Operation of the Seaboard Line in the 1930s and 1940s.

Strickland explains how the Seaboard Line operated during the 1930s and 1940s.

Citing this Excerpt

Oral History Interview with Ralph Waldo Strickland, April 18, 1980. Interview H-0180. Southern Oral History Program Collection (#4007) in the Southern Oral History Program Collection, Southern Historical Collection, Wilson Library, University of North Carolina at Chapel Hill.

Full Text of the Excerpt

They had nine switch engines on the Charlotte yard at twenty-four hour periods at that time. Those crews, there were three men to the ground crew. They had a conductor and two switchmen, then they had an engineer and fireman. In 1927 when I come here, they had that sixty pound rail. That's that small tee, real small, light rail. The next year, 1928, they had those ten hundred's. That was four drivers, coal tender and water tender was slant and tight. It was just a little, bitty old steam machine was all they had. That next year, 1928, they took that sixty pound rail up, and put the ninety pound rail in, the fall of 1928. Then they sent them eleven hundred's over there. That was a larger, heavier seams in it. Had that butterfuly fire door, and reverse lever and the valve gear on the side and all that stuff. Pulled many more more cars than those little old steam engines.

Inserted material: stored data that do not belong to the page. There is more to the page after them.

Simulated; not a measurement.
{"material": "P4₂/nmc HfO₂(100) on Cmc2₁ Ge₂ON₂(110)", "family": "junctions of semiconductors and insulators", "design": {"substrate": "Ge2ON2", "film": "HfO2 P4_2/nmc", "fit": 1}, "method": "One abrupt interface between two stoichiometric slabs in vacuum, at 0 K, with the film strained to the substrate. Indices are on the axes of each space group's standard setting. Each crystal was relaxed beforehand in r²SCAN+rVV10 in VASP. The learned potential PET-MAD ranked its faces and endings, and with D3 chose the arrangement, and but for magnetic metals and some other magnets set the film's thinning and inner displacements and each slab's far face, which DFT holds as they are. r²SCAN+rVV10 in our DFT code (PAW, 480 eV, dipole correction) relaxed up to 6 Å on each side of the interface, and the same atoms of each slab alone, for up to three pairs of endings. The values are those of the pair with the highest work of separation less the cost of its two cuts, which is the potential's less what the bare slabs gain in DFT. Band edges are those of the unstrained bulk crystals in HSE06, plus any spin–orbit shift from r²SCAN in VASP, lined up by the atoms' potentials in each slab's middle, and followed to the interface along any field there.", "check_against_measurements": {"summary": "The valence offsets were compared with published measurements on 103 pairs, whatever face was measured, and the conduction offsets on 40, many of them derived from measured gaps. They were 0.91 and 0.93 eV off (root mean square). Half of the valence offsets were within 0.38 eV, but 19 missed by over 1 eV, and the worst by 3.9 eV. Sorted afterwards, those with a face that is said to be made neutral by a partly filled plane, or with a warning of a field, did no better than predicting no change, and those with a gap of over 6 eV were about 1.2 eV off. The work and the dipole are unchecked. About a fifth of the library was added after this comparison: most of its magnets, ordered alloys and semimetals, every crystal of over 24 atoms, and those with Pr, Nd or a noble gas.", "properties": {"valence offset": {"bar": "missed, with a mean error in a change of 0.92 eV, against a bar of 0.35 and 1.76 for predicting no change", "least_change_taken_as_resolved": "0.95 eV"}, "conduction offset": {"bar": "missed, with a mean error in a change of 0.70 eV, against a bar of 0.35 and 1.42 for predicting no change", "least_change_taken_as_resolved": "0.95 eV"}}}, "warnings": ["Nothing tests how far the two crystals would react in time, or whether this interface could be grown. Other faces, endings or oxygen contents can give very different values."], "substrate": {"formula": "Ge2ON2", "space_group": "Cmc2_1", "lattice_lengths_A": [9.301, 5.747, 5.109], "face": "(110)", "cells_in_the_ending": 1, "outer_planes_before_relaxing": "GeN, O at 0.4 Å, GeN at 1.4 Å, GeN at 1.9 Å", "on_the_relaxed_bare_face": "each element's outermost atom lies at a depth of 0.0 Å for N, 0.4 Å for Ge and 0.4 Å for O", "hse06_gap_eV": 4.46, "r2scan_rvv10_gap_without_spin_orbit_coupling_eV": 3.38, "spin_orbit_coupling_included": true, "bare_ionisation_energy_eV": 7.93, "bare_electron_affinity_eV": 3.47}, "film": {"formula": "HfO2", "space_group": "P4_2/nmc", "lattice_lengths_A": [3.564, 3.564, 5.152], "face": "(100)", "cells_in_the_ending": 1, "outer_planes_before_relaxing": "HfO₂, HfO₂ at 1.8 Å", "on_the_relaxed_bare_face": "each element's outermost atom lies at a depth of 0.0 Å for O and 0.3 Å for Hf", "note": "The lattice lengths are the unstrained crystal's, and the bare levels the strained film's.", "hse06_gap_eV": 6.3, "r2scan_rvv10_gap_without_spin_orbit_coupling_eV": 5.16, "spin_orbit_coupling_included": true, "bare_ionisation_energy_eV": 6.94, "bare_electron_affinity_eV": 0.64}, "fit": "3 cells of HfO₂(100) on 2 of Ge₂ON₂(110), with [001] along [001], in 55.9 Å² and 179 atoms; the film is strained by +2.2% and −0.8% in the plane and −0.9% along its normal", "values": {"valence_offset_eV": -1.02, "conduction_offset_eV": 0.82, "work_of_separation_J_per_m2": 2.15, "shortest_distance_across_A": 1.78, "interface_dipole_eV": -2.01, "alignment": "straddling (type I), with the lower conduction edge in Ge₂ON₂ and the higher valence edge in Ge₂ON₂"}, "standard_errors": {}, "definitions": {"valence_offset_eV": "The film's valence edge less the substrate's.", "conduction_offset_eV": "The film's conduction edge less the substrate's.", "work_of_separation_J_per_m2": "The energy to part the interface into two relaxed slabs, with the film still strained.", "shortest_distance_across_A": "The shortest distance between an atom of the substrate and one of the film.", "interface_dipole_eV": "How far joining raises the film's levels against the substrate's, from where a common vacuum level puts them."}, "search": ["the learned potential PET-MAD, with D3's dispersion, relaxed 32 placings, and has a work of separation of 2.08 J/m² for this one", "Ge₂ON₂ ends, before relaxing and in one cell of its face, in GeN, O at 0.4 Å, GeN at 1.4 Å, GeN at 1.9 Å", "HfO₂ ends, before relaxing and in one cell of its face, in HfO₂, HfO₂ at 1.8 Å"], "other_endings": [], "bonding": "shortest distance across 1.78 Å (O–Ge, the film's atom first); contacts within 1.17 times their covalent radii and 0.7 Å of both atoms' shortest: O–Ge 3.6 per nm² at 1.78–1.79 Å, Hf–N 3.6 per nm² at 2.18–2.20 Å", "structure": {"cell_A": [[5.109, 0.0, 0.0], [0.0, 10.934, 0.0], [0.0, 0.0, 51.2]], "symbols": "N Ge O N Ge Ge N O Ge N N Ge O N Ge Ge N O Ge N N Ge O N Ge Ge N O Ge N N Ge O N Ge Ge N O Ge N N Ge O N Ge Ge N O Ge N N Ge O N Ge Ge N O Ge N N Ge O N Ge Ge N O Ge N N Ge O N Ge Ge N O Ge N Hf O O Hf O O Hf O O Hf O O Hf O O Hf O O Hf O O Hf O O Hf O O Hf O O Hf O O Hf O O Hf O O Hf O O Hf O O Hf O O Hf O O Hf O O Hf O O Hf O O Hf O O Hf O O Hf O O Hf O O Hf O O Hf O O Hf O O Hf O O Hf O O Hf O O Hf O O Hf O O Hf O O", "substrate_atoms": 80, "positions_from_the_learned_potential_A": [[0.73, 2.43, 6.85], [2.36, 2.77, 7.28], [3.08, 4.34, 7.29], [3.35, 1.56, 8.13], [0.05, 1.74, 8.36], [2.57, 5.45, 8.6], [0.78, 0.11, 8.86], [0.38, 2.78, 9.77], [0.02, 4.46, 10.11], [3.33, 4.81, 10.13], [0.78, 4.81, 11.74], [2.57, 5.13, 11.76], [3.02, 1.32, 12.17], [3.33, 4.02, 13.01], [0.02, 4.19, 13.29], [2.57, 2.42, 13.47], [0.78, 2.59, 13.75], [0.46, 5.3, 14.58], [0.02, 1.48, 14.99], [3.33, 1.81, 15.02], [0.78, 1.79, 16.63], [2.57, 2.11, 16.65], [3.02, 3.77, 17.06], [3.33, 1.0, 17.9], [0.02, 1.17, 18.17], [2.57, 4.87, 18.36], [0.78, 5.04, 18.63], [0.46, 2.27, 19.47], [0.02, 3.93, 19.88], [3.34, 4.25, 19.88], [0.81, 4.23, 21.49], [2.58, 4.62, 21.5], [2.99, 0.78, 21.94], [3.37, 3.54, 22.74], [0.06, 3.67, 23.06], [2.63, 1.94, 23.22], [0.83, 2.08, 23.56], [0.62, 4.85, 24.23], [0.0, 0.97, 24.76], [3.39, 1.49, 24.78], [0.73, 7.9, 6.85], [2.36, 8.23, 7.28], [3.08, 9.81, 7.29], [3.35, 7.02, 8.13], [0.05, 7.2, 8.36], [2.57, 10.91, 8.6], [0.78, 5.57, 8.86], [0.38, 8.25, 9.77], [0.02, 9.93, 10.11], [3.33, 10.27, 10.13], [0.78, 10.28, 11.74], [2.57, 10.6, 11.76], [3.02, 6.79, 12.17], [3.33, 9.49, 13.01], [0.02, 9.66, 13.29], [2.57, 7.89, 13.47], [0.78, 8.06, 13.75], [0.46, 10.76, 14.58], [0.02, 6.95, 14.99], [3.33, 7.27, 15.02], [0.78, 7.26, 16.63], [2.57, 7.58, 16.65], [3.02, 9.23, 17.06], [3.33, 6.47, 17.9], [0.02, 6.64, 18.17], [2.57, 10.34, 18.36], [0.78, 10.5, 18.63], [0.46, 7.74, 19.47], [0.02, 9.4, 19.88], [3.33, 9.72, 19.92], [0.76, 9.77, 21.52], [2.56, 10.05, 21.56], [2.88, 6.33, 21.75], [3.28, 8.95, 22.87], [5.1, 9.12, 23.05], [2.54, 7.26, 23.21], [0.75, 7.54, 23.46], [0.33, 10.16, 24.47], [5.05, 6.42, 24.65], [3.25, 6.4, 24.63], [2.89, 5.82, 44.04], [4.0, 7.64, 44.35], [1.59, 7.63, 44.3], [0.28, 7.64, 42.76], [4.22, 5.81, 42.52], [1.62, 5.81, 42.5], [2.52, 5.82, 40.6], [3.44, 7.64, 40.59], [0.9, 7.63, 40.75], [5.0, 7.64, 38.94], [4.0, 5.81, 38.94], [1.43, 5.82, 38.94], [2.47, 5.81, 37.17], [3.48, 7.63, 37.17], [0.94, 7.63, 37.17], [5.0, 7.64, 35.4], [4.0, 5.81, 35.41], [1.43, 5.82, 35.4], [2.47, 5.81, 33.64], [3.48, 7.63, 33.64], [0.94, 7.63, 33.64], [5.0, 7.64, 31.87], [4.0, 5.81, 31.87], [1.43, 5.82, 31.87], [2.47, 5.76, 30.13], [3.47, 7.59, 30.06], [0.9, 7.82, 30.07], [4.94, 7.5, 28.31], [3.93, 5.7, 28.34], [1.38, 5.93, 28.39], [2.56, 5.69, 26.59], [3.32, 7.67, 26.92], [0.68, 6.83, 26.23], [2.89, 9.46, 44.04], [4.0, 0.35, 44.35], [1.59, 0.35, 44.3], [0.28, 0.35, 42.76], [4.22, 9.46, 42.52], [1.62, 9.46, 42.5], [2.52, 9.46, 40.6], [3.44, 0.35, 40.59], [0.9, 0.34, 40.75], [5.0, 0.35, 38.94], [4.0, 9.46, 38.94], [1.43, 9.46, 38.94], [2.47, 9.46, 37.17], [3.48, 0.34, 37.17], [0.94, 0.34, 37.17], [5.0, 0.35, 35.4], [4.0, 9.46, 35.41], [1.43, 9.46, 35.4], [2.47, 9.46, 33.64], [3.48, 0.34, 33.64], [0.94, 0.34, 33.64], [5.0, 0.35, 31.87], [4.0, 9.46, 31.87], [1.43, 9.46, 31.87], [2.44, 9.46, 30.11], [3.5, 0.39, 30.07], [0.94, 0.16, 30.1], [5.02, 0.47, 28.34], [3.98, 9.45, 28.43], [1.3, 9.48, 28.06], [2.68, 9.51, 26.74], [3.42, 0.35, 27.0], [0.83, 0.97, 26.33], [2.89, 2.17, 44.04], [4.0, 3.99, 44.35], [1.59, 3.99, 44.3], [0.28, 3.99, 42.76], [4.22, 2.17, 42.52], [1.62, 2.17, 42.5], [2.52, 2.17, 40.6], [3.44, 3.99, 40.59], [0.9, 3.99, 40.75], [5.0, 3.99, 38.94], [4.0, 2.17, 38.94], [1.43, 2.17, 38.94], [2.47, 2.17, 37.17], [3.48, 3.99, 37.17], [0.94, 3.98, 37.17], [5.0, 3.99, 35.4], [4.0, 2.17, 35.41], [1.43, 2.17, 35.4], [2.47, 2.17, 33.64], [3.48, 3.99, 33.64], [0.94, 3.98, 33.64], [5.0, 3.99, 31.87], [4.0, 2.17, 31.87], [1.43, 2.17, 31.87], [2.5, 2.22, 30.15], [3.46, 4.0, 30.25], [0.93, 4.01, 30.07], [0.05, 4.02, 28.16], [3.99, 2.31, 28.36], [1.42, 2.05, 28.43], [2.64, 2.3, 26.67], [3.8, 4.02, 26.48], [1.36, 3.95, 26.68]], "relaxed_positions_A": [[0.73, 2.43, 6.85], [2.36, 2.77, 7.28], [3.08, 4.34, 7.29], [3.35, 1.56, 8.13], [0.05, 1.74, 8.36], [2.57, 5.45, 8.6], [0.78, 0.11, 8.86], [0.38, 2.78, 9.77], [0.02, 4.46, 10.11], [3.33, 4.81, 10.13], [0.78, 4.81, 11.74], [2.57, 5.13, 11.76], [3.02, 1.32, 12.17], [3.33, 4.02, 13.01], [0.02, 4.19, 13.29], [2.57, 2.42, 13.47], [0.78, 2.59, 13.75], [0.46, 5.3, 14.58], [0.02, 1.48, 14.99], [3.33, 1.81, 15.02], [0.78, 1.79, 16.63], [2.57, 2.11, 16.65], [3.02, 3.77, 17.06], [3.33, 1.0, 17.9], [0.02, 1.17, 18.17], [2.57, 4.87, 18.36], [0.78, 5.04, 18.63], [0.46, 2.27, 19.47], [0.02, 3.93, 19.88], [3.34, 4.25, 19.89], [0.8, 4.22, 21.49], [2.58, 4.61, 21.5], [3.01, 0.76, 21.96], [3.37, 3.53, 22.75], [0.05, 3.66, 23.06], [2.63, 1.93, 23.24], [0.83, 2.07, 23.57], [0.64, 4.85, 24.23], [-0.0, 0.96, 24.77], [3.37, 1.47, 24.81], [0.73, 7.9, 6.85], [2.36, 8.23, 7.28], [3.08, 9.81, 7.29], [3.35, 7.02, 8.13], [0.05, 7.2, 8.36], [2.57, 10.91, 8.6], [0.78, 5.57, 8.86], [0.38, 8.25, 9.77], [0.02, 9.93, 10.11], [3.33, 10.27, 10.13], [0.78, 10.28, 11.74], [2.57, 10.6, 11.76], [3.02, 6.79, 12.17], [3.33, 9.49, 13.01], [0.02, 9.66, 13.29], [2.57, 7.89, 13.47], [0.78, 8.06, 13.75], [0.46, 10.76, 14.58], [0.02, 6.95, 14.99], [3.33, 7.27, 15.02], [0.78, 7.26, 16.63], [2.57, 7.58, 16.65], [3.02, 9.23, 17.06], [3.33, 6.47, 17.9], [0.02, 6.64, 18.17], [2.57, 10.34, 18.36], [0.78, 10.5, 18.63], [0.46, 7.74, 19.47], [0.02, 9.4, 19.88], [3.33, 9.72, 19.92], [0.76, 9.76, 21.52], [2.56, 10.04, 21.56], [2.9, 6.32, 21.76], [3.28, 8.94, 22.87], [5.1, 9.11, 23.05], [2.54, 7.26, 23.22], [0.75, 7.53, 23.47], [0.35, 10.16, 24.46], [5.05, 6.41, 24.65], [3.25, 6.4, 24.65], [2.88, 5.81, 44.05], [3.99, 7.63, 44.36], [1.59, 7.63, 44.31], [0.28, 7.63, 42.77], [4.22, 5.81, 42.53], [1.62, 5.81, 42.51], [2.51, 5.81, 40.61], [3.43, 7.63, 40.6], [0.9, 7.63, 40.76], [5.0, 7.63, 38.95], [3.99, 5.81, 38.95], [1.42, 5.81, 38.95], [2.46, 5.8, 37.18], [3.47, 7.62, 37.18], [0.93, 7.62, 37.18], [5.0, 7.63, 35.42], [3.99, 5.81, 35.42], [1.42, 5.81, 35.41], [2.46, 5.8, 33.65], [3.47, 7.62, 33.65], [0.93, 7.62, 33.65], [5.0, 7.63, 31.88], [3.99, 5.81, 31.89], [1.42, 5.81, 31.88], [2.46, 5.75, 30.14], [3.46, 7.58, 30.08], [0.9, 7.79, 30.08], [4.93, 7.49, 28.32], [3.92, 5.68, 28.38], [1.37, 5.92, 28.4], [2.56, 5.68, 26.61], [3.3, 7.66, 26.96], [0.66, 6.8, 26.25], [2.88, 9.45, 44.05], [3.99, 0.34, 44.36], [1.59, 0.34, 44.31], [0.28, 0.34, 42.77], [4.22, 9.45, 42.53], [1.62, 9.45, 42.51], [2.51, 9.45, 40.61], [3.43, 0.34, 40.6], [0.9, 0.34, 40.76], [5.0, 0.34, 38.95], [3.99, 9.45, 38.95], [1.42, 9.45, 38.95], [2.46, 9.45, 37.18], [3.47, 0.34, 37.18], [0.93, 0.33, 37.18], [5.0, 0.34, 35.42], [3.99, 9.45, 35.42], [1.42, 9.45, 35.41], [2.46, 9.45, 33.65], [3.47, 0.34, 33.65], [0.93, 0.33, 33.65], [5.0, 0.34, 31.88], [3.99, 9.45, 31.89], [1.42, 9.45, 31.88], [2.44, 9.45, 30.12], [3.5, 0.38, 30.09], [0.94, 0.18, 30.12], [5.02, 0.46, 28.35], [3.99, 9.44, 28.43], [1.3, 9.47, 28.09], [2.68, 9.5, 26.79], [3.41, 0.35, 27.04], [0.81, 0.97, 26.35], [2.88, 2.16, 44.05], [3.99, 3.98, 44.36], [1.59, 3.98, 44.31], [0.28, 3.98, 42.77], [4.22, 2.16, 42.53], [1.62, 2.16, 42.51], [2.51, 2.17, 40.61], [3.43, 3.99, 40.6], [0.9, 3.98, 40.76], [5.0, 3.98, 38.95], [3.99, 2.16, 38.95], [1.42, 2.16, 38.95], [2.46, 2.16, 37.18], [3.47, 3.98, 37.18], [0.93, 3.98, 37.18], [5.0, 3.98, 35.42], [3.99, 2.16, 35.42], [1.42, 2.16, 35.41], [2.46, 2.16, 33.65], [3.47, 3.98, 33.65], [0.93, 3.98, 33.65], [5.0, 3.98, 31.88], [3.99, 2.16, 31.89], [1.42, 2.16, 31.88], [2.5, 2.21, 30.16], [3.44, 3.99, 30.28], [0.93, 4.0, 30.09], [0.05, 4.01, 28.17], [3.99, 2.31, 28.39], [1.42, 2.05, 28.44], [2.65, 2.3, 26.69], [3.81, 4.01, 26.49], [1.36, 3.94, 26.68]], "largest_force_eV_per_A": 0.065}, "run_times": ["structure search with the learned potential PET-MAD and D3 (179 atoms): 564 s on 16 vCPUs (AMD EPYC).", "r²SCAN+rVV10 potentials and edges of a bulk crystal in our DFT code, 2 runs (6 to 10 atoms): 4 to 5 s each on 16 vCPUs (AMD EPYC).", "HSE06 band edges of a bulk crystal in our DFT code, 2 runs (6 to 10 atoms): 7 to 33 s each on 16 vCPUs (AMD EPYC).", "r²SCAN+rVV10 relaxation of a slab in our DFT code, 3 runs (80 to 179 atoms): 64 to 644 s each on 16 vCPUs (AMD EPYC, Intel Xeon).", "r²SCAN+rVV10 single point of a slab in our DFT code, 3 runs (80 to 179 atoms): 34 to 149 s each on 16 vCPUs (AMD EPYC)."]}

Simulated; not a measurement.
{"series": "HfO2 with 1 Ca on cation sites and 1 anion vacancy, in a cell of 32 formula units, as a (111) film", "what_changes": "the strain", "about": "These values are gathered from the members' own records, and the series may have further members that aren't given here. A pair of members is compared in the methods that have both. The methods disagree on it if two put it in opposite orders, each by more than any stated margin, and it's otherwise too close to tell if one is within that margin. Signs are counted likewise. A percentage is null where the mean size is within the margin. Agreement between methods doesn't show that they're right.", "quantities": [{"quantity": "the monoclinic (P2₁/c) phase's energy over that of the polar phase in the film's named orientation, in meV per formula unit", "methods_and_checks": ["DFT, from structures that the learned potential PET-MAD proposed. Each semilocal functional has its own relaxations, and any other method is a single point on those of r²SCAN+rVV10. A film is a bulk cell, strained from its own composition's stress-free polar phase. This phase takes its lowest orientation on that plane, while the polar one that it's set against isn't turned. The nearest checks against measurements follow, for r²SCAN+rVV10. The tetragonal phase's energy over the monoclinic's at 0 K, against the heats of that change in hot HfO2 and ZrO2: 28% too high on 2 values (mark 30%); the change is 98% off. This missed our marks. Whether the dopants with which one lab found a high remanent polarisation (Y, La, Sr, Ba, Nd, Sm and Er) favour polar over monoclinic HfO2, at 6.25%, more than those with a low one (Al, Ga, In, Mg, Co and Ni): 42 of 42 pairs go the right way. This met our marks. The order within either group wasn't tested. Which way HfO2's phases move with more Y, Sr, Ba, Mg or Ce, against experiment: 5 of 6 go the right way. This met our marks. The wrong one is Mg's."], "members": [{"member": "-3%", "note": "No value, as the monoclinic phase distorted past our own limits for counting it as that phase."}, {"member": "-2%", "note": "Its own record lists a doubt.", "r²SCAN+rVV10": 18.4, "r²SCAN": -0.2, "PBEsol": 7.6, "LDA": 24.7, "HSE06": -16.8}, {"member": "-1%", "note": "Its own record lists a doubt.", "r²SCAN+rVV10": 35.7, "r²SCAN": 15.8, "PBEsol": 24.6, "LDA": 44.3, "HSE06": 0.3}, {"member": "0%", "note": "Its own record lists a doubt.", "r²SCAN+rVV10": 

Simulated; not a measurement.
{"formula": "NaCaCeCl6", "space_group": "P-31c", "property": "magnetic ground state among collinear orders", "method": {"name": "r²SCAN+U (U = 1 eV on Ce)", "program": "dft", "known_error": "On oxides and halides of Ce and uranium we have tested it on only two measured magnets, which are too few to give its error."}, "notes": ["The moments are spins alone, and a site's is that within a sphere whose radius is about 0.4 of its atom's shortest bond.", "This is the lowest state found from seven collinear starts.", "The electrons with a U may settle in several states, and this is the lowest that a search found in this cell. The moment on Ce is the spin alone, without the orbital moment, which opposes the spin and is usually larger.", "In our tests on UO₂, CeO₂ and CeF₃, the gap in r²SCAN+U was about 1 to 3 eV too narrow (against the measured gaps in Chen and Kaltsoyannis, J. Phys. Chem. C 126, 11426, 2022; Lukens et al., Chemical Science, 2023; and Itoh et al., Journal of Luminescence, 2009)."], "caution": "Some of these results are doubtful; see the notes after them.", "values": {"magnetic_order": "ferromagnetic", "kind_of_order_is_decided_in_this_method": false, "net_moment_μB_per_formula_unit": 1.0, "magnetisation_T": 0.044, "site_moments_μB": {"Ce": 0.99}}, "structure": {"cell": {"a": 7.085, "c": 12.114}, "sites": [["Na", "2b", 0, 0, 0], ["Ca", "2c", "1/3", "2/3", 0.25], ["Ce", "2d", "2/3", "1/3", 0.25], ["Cl", "12i", 0.0039, 0.3469, 0.1273]], "relaxed_in": "r²SCAN+U (U = 1 eV on Ce)", "starting_structure": "a calculated one from the Alexandria database"}, "ground_state": {"method": "r²SCAN+U", "program": "dft", "energy_above_hull_meV_per_atom": 38}, "notes_on_the_results": {"notes": ["The magnetic order is undecided, since the lowest states are too close to rank with confidence. One of them has opposed spins and no net moment, and the values are for another. The spins lie 7.1 Å or more apart and hardly couple, so they would be paramagnetic at all but the lowest temperatures."]}}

When I first come on, they had them ten hundred's, and they couldn't pull but twelve, fifteen cars.
What does a conductor do exactly?
He goes along and instructs his switchmen. He does the work and—switchman helpers, they call them—they help the conductor, watch him. Whenever he calls the move, they go ahead and make it. You walk around with a yard conductor. He classifies trains and sets those trains up in station order.
What does that mean?
In station order, from Charlotte, you go over here to Mount Olive. That is, they set the cars up classified in station order. Whenever they cut off from the main line, come over here on the freight house, they wouldn't have to hold but maybe one or two cars. Next to the engine, they'd always be in station order. They'd have a solid load and want to set off up there. They wouldn't have to get way back in the train. Always that car would be up there next to the engine. That was what they called station order, they classified in station order. That's how they done that. They had six passenger trains in and out of Charlotte in a twenty-four hour period. They had pullman service from when I first come in 1927, 1928, 1929, all along in there, they had pullman service between here and Wilmington. Over at Charlotte, this is a Monroe subdivision. It's a subdivision from Monroe to
To where?
They connect with the CC&O Railroad up here at Boxtick yard. That's where all that coal come from West Virginia, all them coal mines. That CC&O Railroad brings it down up here to what they call Bostick yard. The Seaboard connected where we had a joint yard up there. We'd go up there and get that coal and bring it down here.